Hildigunnur Birgisdóttir – interview: ‘I am inspired by the underwhelming’

Recycled jute coffee bags, plastic pizza and a heap of wet wipes – for Iceland’s Pavilion at this year’s Venice Biennale, Birgisdóttir takes a wry look at our consumerist society and the mixed messages we absorb subliminally

Hildigunnur Birgisdóttir’s exhibition for the Icelandic Pavilion at the 60th Venice Biennale at first glance looks like a virtually empty room apart from a logo-strewn table and chair for invigilators and a few objects sparsely hung on the walls. Moreover, the sculptures tread a fine line between artwork and product, giving the space an inherently commercial feel. In fact, her show That’s a Very Large Number: A Commerzbau is an entire immersive environment (including table and chair), many of the works placed just beyond our peripheral vision on the wall or being objects that are so familiar in our quotidian lives that they almost don’t register as art. These objects are integral to the Reykjavík-based artist’s beguiling, understated exhibition, which reflects on ideas of value and beauty and how information is disseminated (even inculcated) in our consumerist society.



Hildigunnur Birgisdóttir: That’s a Very Large Number: A Commerzbau, Iceland Pavilion, Arsenale, Venice, April 2024. Photo: Ugo Carmeni.

At the core of her practice is an interest in the systems whereby things are produced, fabricated, circulated and accommodated in our lives. An example is the heap of wet wipes on the table bearing the slogan “healthy gums, healthy life”.  “I’ve been collecting slogans of companies, but I always came back to that one,” says Birgisdóttir. “It's such a motherly, helpful message, but still not very useful in life.” In a similar vein, a fridge panel and a printer interface, respectively titled Fake News [always?] and Fake News [never!], perch on the walls: these works blink in and out of synch and one buzzes periodically in the bossy, concerned lexicon of machines telling us we need to attend to something. As per the titles, Birgisdóttir is fascinated by the slippery collation of opposing ideas in our era of fake news, where “always” and “never” can mean practically the same.

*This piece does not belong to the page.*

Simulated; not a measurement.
{"formula": "Y2Mo4O15", "space_group": "P2_1/c", "property": "point defect", "of": {"defect": "interstitial H"}, "method": {"name": "DD-RSH-CAM supercell at one k-point, with the atoms held where r²SCAN left them after a search in PBEsol, and corrected for its size", "program": "VASP 6.6.1, with our DFT code for the band gap and the permittivities, and pydefect 0.10.1 for the correction"}, "notes": ["Charges from +1 to −1 were calculated, in a supercell of 84 atoms whose images lie 11.0 Å apart. There, at one mean-value k-point, away from Γ, VASP relaxed eleven defect structures with PBEsol, and then, with r²SCAN, the best at each charge that the defect held. A relaxation stops, often at its first step in the second functional, once it is predicted to gain under 4 meV more in the first or 8 meV in the second, and that gain is counted. One that runs out of steps may have up to 50 meV left. The size correction (after Kumagai and Oba) uses a static permittivity of 8.0 to 9.1 by axis.", "VASP then ran DD-RSH-CAM on four of the defect's structures and on the perfect cell, with the atoms held. Those are the states that were stable in r²SCAN or might become so, and the hybrid hasn't tested any other charge. The valence-band top is the perfect cell's highest level, moved by r²SCAN's step from its k-point to the true top, and the gap of 6.6 eV is DD-RSH-CAM's by our DFT code. DD-RSH-CAM's share of exact exchange falls from 100% at short range to 29% at long range, which is the inverse of the crystal's electronic permittivity, and is half way between at 0.4 Å. Where a band edge is made of d levels whose shell isn't full, DD-RSH-CAM's gap can be far too wide: by 1 to 3 eV in the monoxides from MnO to NiO (Liu et al., 2020, J. Phys.: Condens. Matter 32, 015502). In our tests it is 0.7 eV too wide in TiO₂, whose shell is empty, and in LiCoO₂, whose cobalt has no moment, it is 6.5 eV where HSE06 gives 4.2.", "Only its likeliest places were calculated, so a lower one may have been missed. Only the nearest neighbours are listed, so longer bonds may be left out.", "The remaining notes are on the crystal's structure and ground state.", "In a wide-gap oxide of Ti, V, Nb, Ta, Mo or W, the gap in r²SCAN is typically 0 to 15% below the measured edge of absorption, by our tests."], "caution": "Some of these results are doubtful; see the notes after them.", "values": {"host_band_gap_eV": 6.62, "stable_charges": [1, 0], "further_charges_may_be_stable": true, "transition_levels": [{"charges": "+1/0", "above_valence_band_eV": 4.37, "below_conduction_band_eV": 2.26}]}, "structure": {"cell": {"a": 6.818, "b": 9.605, "c": 10.587, "beta": 105.27}, "sites": [["Y", "4e", 0.2892, 0.0231, 0.7246], ["Mo", "4e", 0.1196, 0.0962, 0.1551], ["Mo", "4e", 0.4195, 0.7435, 0.9893], ["O", "2a", 0, 0, 0], ["O", "4e", 0.0523, 0.0292, 0.2914], ["O", "4e", 0.1108, 0.2227, 0.6461], ["O", "4e", 0.2557, 0.6352, 0.3843], ["O", "4e", 0.2814, 0.6529, 0.0821], ["O", "4e", 0.3767, 0.0567, 0.1812], ["O", "4e", 0.3802, 0.168, 0.9006], ["O", "4e", 0.4791, 0.1266, 0.6039]], "relaxed_in": "r²SCAN", "starting_structure": "a measured one from the Crystallography Open Database"}, "ground_state": {"method": "r²SCAN", "program": "our DFT code", "energy_above_hull_meV_per_atom": 0, "magnetic_order": "none"}, "notes_on_the_results": {"notes": ["As the Fermi level rises through the gap, the defect's charge goes from +1 to 0. (+1/0) lies 4.37 eV above the valence-band top and 2.26 eV below the conduction-band bottom. No negative state was found to be stable in the gap (but no starting structure put a second electron into the first one's distortion).", "Counting from the valence-band top, the study from r²SCAN's energies, in HSE06's gap of 4.8 eV, has (+1/0) at 2.94 eV. That puts (+1/0) 1.86 eV below HSE06's conduction-band bottom. That study's energy at a charge of 0 isn't plain r²SCAN's, whose self-interaction tends to spread a carrier. The trapped electron's energy is taken from its orbital, as calculated in the same structure without that carrier.", "At a charge of +1, it has 1 O at 1.03 Å. At a charge of 0, with one unpaired electron and 88% of the atoms' spin on one Mo, it has 1 O at 0.98 Å.", "At a charge of 0, DD-RSH-CAM leaves a force of 1.4 eV/Å, net of any in the perfect cell, on an atom, so that state might gain up to some tenths of an eV by relaxing. With self-interaction taken out, the study in r²SCAN traps an electron 1.86 eV from the conduction-band bottom, at a charge of 0. Methods can differ by half an eV or more on such a carrier, even on one structure."], "on_the_method": {"known_error": "This sort of defect wasn't checked systematically, but donors' levels deeper than 0.1 eV were 0.4 eV from measured ones on average, and anion vacancies' 0.2 eV."}}, "run_times": {"this_property": ["Our DFT code, r²SCAN DFPT permittivity and Born charges with their ground state (42 atoms, 20 k-points, further k-points of its own for the field's response): 27 s on 16 vCPUs (AMD EPYC).", "Our DFT code, RPA@r²SCAN dielectric matrix at one q-point with its ground state (42 atoms, 2 k-points, 2,790 empty bands, 100 eV screening cutoff): 2.3 min on 16 vCPUs (AMD EPYC).", "Our DFT code, DD-RSH-CAM single point (42 atoms, 12 k-points): 2.8 min on 32 vCPUs (AMD EPYC).", "Our DFT code, DD-RSH-CAM's screened stand-in single point with band energies (42 atoms, 12 k-points, bands at 2 k-points): 5.1 min on 32 vCPUs (Intel Xeon).", "Our DFT code, r²SCAN single point (42 atoms, 20 k-points): 65 s on 4 vCPUs (Intel Xeon Platinum 8259CL).", "Our DFT code, HSE06 single point with band energies (42 atoms, 12 k-points, bands at 2 k-points): 2.4 min on 32 vCPUs (AMD EPYC).", "Our DFT code, r²SCAN single point with band energies (42 atoms, 36 k-points, bands at 4 k-points): 15 s on 16 vCPUs (AMD EPYC).", "Our DFT code, r²SCAN DFPT Γ-point phonons, permittivity and Born charges with their ground state (42 atoms, 20 k-points, further k-points of its own for the field's response): 2.8 min on 16 vCPUs (AMD EPYC).", "pydefect, finite-size charge corrections, 21 runs: 2 to 3 s each on 4 vCPUs, summing to 57 s.", "Its runs, timed or not, include those on the perfect crystal, and the semilocal search for the defect's structures."]}}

6:1 (orange). Polyamide plastic, paint. Installation view, Hildigunnur Birgisdóttir: That’s a Very Large Number: A Commerzbau, Iceland Pavilion, Arsenale, Venice, April 2024. Photo: Ugo Carmeni.

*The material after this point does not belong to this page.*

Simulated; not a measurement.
{"material": "amorphous Sn₁₄As₅Se₇₂Te₉", "nominal_atomic_percent": {"As": 5.0, "Se": 72.0, "Sn": 14.0, "Te": 9.0}, "how_its_cells_were_made": "A learned potential (a NEP) cooled 6 melts of about 100 atoms (starting temperature 1200 K) at 0.7 K/ps, under 0.3 GPa, and another, PET-MAD, annealed them. VASP, in r²SCAN+rVV10 without spin, then relaxed each glass's atoms and volume at 0 K. The melts were cooled under a load, which was chosen to bring six trial glasses near their measured densities. So fast a quench leaves more disorder than a real glass has, and the composition may really crystallise or unmix.", "cell": "Number 2 of 6. One cell's values scatter about the glass's.", "atoms_in_the_cell": {"As": 6, "Se": 73, "Sn": 14, "Te": 9}, "structure": {"method": "A learned potential's quench, last relaxed in r²SCAN+rVV10 by our DFT code.", "cubic_cell_side_angstrom": 14.743, "positions_angstrom": {"As": [[10.26, 13.68, 13.96], [1.47, 4.59, 0.07], [1.66, 11.83, 6.29], [6.64, 12.24, 6.61], [14.21, 5.88, 9.32], [1.27, 11.46, 1.55]], "Se": [[1.59, 4.91, 12.44], [0.86, 3.85, 9.25], [2.6, 12.46, 12.68], [4.33, 1.48, 13.55], [0.32, 3.93, 3.19], [7.11, 7.46, 14.56], [1.48, 13.22, 14.59], [11.9, 11.44, 11.62], [12.19, 8.87, 6.57], [0.92, 0.54, 12.06], [0.78, 6.61, 6.07], [7.78, 2.27, 9.51], [14.71, 13.92, 10.38], [8.43, 5.52, 8.62], [12.78, 11.43, 0.58], [0.38, 2.52, 5.11], [8.48, 0.49, 13.37], [6.74, 1.06, 1.97], [11.44, 7.31, 11.15], [8.2, 11.39, 8.23], [8.29, 13.09, 5.03], [14.74, 10.23, 9.09], [11.52, 1.04, 8.3], [8.96, 7.75, 8.18], [4.75, 7.82, 2.12], [5.43, 3.02, 2.16], [6.66, 3.85, 12.38], [2.01, 12.99, 9.65], [3.08, 6.86, 12.43], [11.17, 14.33, 10.14], [13.95, 11.93, 6.36], [10.42, 10.24, 3.94], [11.52, 4.1, 0.37], [4.78, 9.72, 12.17], [9.28, 4.09, 0.99], [11.07, 7.79, 0.62], [10.11, 0.12, 6.66], [3.72, 2.26, 3.55], [1.89, 9.6, 0.17], [2.51, 7.55, 10.29], [2.21, 13.16, 4.37], [14.23, 9.08, 3.59], [4.73, 5.61, 8.01], [5.27, 12.19, 0.47], [5.85, 14.33, 7.51], [6.6, 12.74, 3.42], [4.17, 1.67, 9.68], [6.07, 13.29, 10.82], [5.3, 6.15, 0.47], [2.38, 13.78, 7.46], [12.22, 0.42, 14.35], [13.66, 13.53, 2.96], [9.74, 6.72, 12.64], [6.55, 10.38, 3.69], [6.98, 2.79, 5.42], [3.21, 11.52, 3.0], [14.6, 2.75, 14.6], [11.37, 1.94, 3.83], [7.87, 6.45, 4.06], [2.98, 6.93, 3.32], [10.81, 3.37, 11.56], [14.41, 6.14, 0.66], [11.6, 6.02, 4.05], [8.53, 10.91, 13.55], [0.99, 9.34, 10.96], [2.65, 0.71, 2.09], [4.43, 10.48, 8.31], [13.42, 6.0, 11.65], [5.48, 7.37, 6.5], [12.25, 5.01, 8.15], [9.53, 13.52, 1.54], [12.57, 9.16, 8.85], [3.97, 3.96, 6.55]], "Sn": [[6.78, 9.23, 8.57], [4.76, 14.68, 0.76], [11.66, 0.11, 2.05], [8.89, 6.62, 1.63], [3.95, 14.6, 11.6], [6.2, 11.78, 12.86], [7.83, 1.17, 7.2], [12.11, 9.52, 2.18], [12.96, 6.44, 6.17], [9.49, 1.25, 11.15], [1.02, 7.92, 1.92], [12.51, 3.96, 2.75], [1.41, 4.24, 6.77], [8.74, 4.87, 11.12]], "Te": [[6.63, 8.31, 11.19], [8.98, 4.45, 5.09], [8.52, 9.76, 2.24], [13.47, 14.21, 5.43], [14.19, 2.67, 12.1], [9.63, 10.32, 11.32], [13.36, 10.1, 13.21], [3.71, 9.2, 6.22], [4.54, 3.82, 10.94]]}}, "density": {"method": "The volume that VASP's r²SCAN+rVV10 gave after the learned potential's quench.", "known_error": "It was about 4% under the measured density in 32 chalcogenide glasses and films.", "g_per_cm3": 4.68}, "thermal_conductivity": {"method": "Calculated by the harmonic theory of Allen and Feldman, in r²SCAN+rVV10 without spin, by our plane-wave PAW DFT code. That relaxed the cell's atoms again at its volume, to 0.003 eV/Å, and found its force constants by perturbation theory, at 300 eV and Γ. They were interpolated to 4×4×4 wavevectors, with the long-ranged forces of the Born charges. A mode's diffusivity sums its couplings to the others by the heat flux, and we gave that sum's delta function a Gaussian's standard deviation of 0.31 meV, which is four spacings of the lower half of the modes. The modes have Bose–Einstein statistics, and the structure is frozen at every temperature. Anharmonicity, the long free paths of sound waves, any electrons' heat and a film's interfaces are left out.", "known_error": "It usually reads low, and it failed its check on changes. For about 35 chalcogenide glasses and films at room temperature, it gave a median of about 0.75 of the measured value, and 0.6 to 1.15 for eight in ten. Most bulk selenides read about 0.7, as did Ge₂Sb₂Te₅, the best-measured film, while one laboratory's films and two Te-rich glasses mostly read high. It followed the changes among bulk Ge–Ga–Se glasses, but among like tellurides it did worse than assuming none. Other temperatures are unchecked, and many such glasses soften or crystallise below 600 K.", "at_300_k_w_per_m_k": 0.139, "along_x_y_and_z_at_300_k_w_per_m_k": [0.128, 0.135, 0.155], "by_temperature_w_per_m_k": {"100 K": 0.129, "150 K": 0.135, "200 K": 0.138, "250 K": 0.139, "300 K": 0.139, "400 K": 0.14, "500 K": 0.14, "600 K": 0.141}}, "dielectric_response": {"method": "Perturbation theory in r²SCAN+rVV10 by our DFT code, on one shifted k-point, with the ions' part from the harmonic modes at Γ. One soft mode can dominate that part in a cell.", "known_error": "These weren't checked against measurements, and defect levels in a quenched cell's gap can inflate them. In 99 chalcogenide cells the electronic constant was a median 6% above that of a method in VASP, and the static one 9%. In this cell, the program warned that the k-points may be too few for this response.", "electronic_dielectric_constant": 8.98, "static_dielectric_constant": 13.4, "mean_born_charges_e": {"As": 1.79, "Se": -0.81, "Sn": 3.05, "Te": 0.61}}, "run_times": ["r²SCAN+rVV10 relaxation, perturbation theory with a field and Allen–Feldman sums in our DFT code (102 atoms): 2,690 s on 16 vCPUs (AMD EPYC)."]}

Information overload is something of a theme; a large wooden wall panel repurposed from a pavilion floor of an architecture biennale is crammed with it – from the exhibition text and floorplan to the logos of every company involved in each stage of creating this exhibition. The piece is fittingly called Infoxication, in a pleasing portmanteau of info and intoxication. Birgisdóttir does not tell us which, if any, element of the panel is most important – as is often the case in the labelling on commercial packaging. Instead, we are prompted to think about how we digest information and to recognise how reliant the art world is on the corporate world to distribute and exhibit art. As with every artwork in this show, this wall panel forces a double take, subverting our expectations of what art is and how to receive it. “There’s a silent agreement when you read the wall text to have the information that you need, and then you turn around and The Art begins,” explains Birgisdóttir. “I really wanted this space to just be art, anything you see in here is, can be considered art.”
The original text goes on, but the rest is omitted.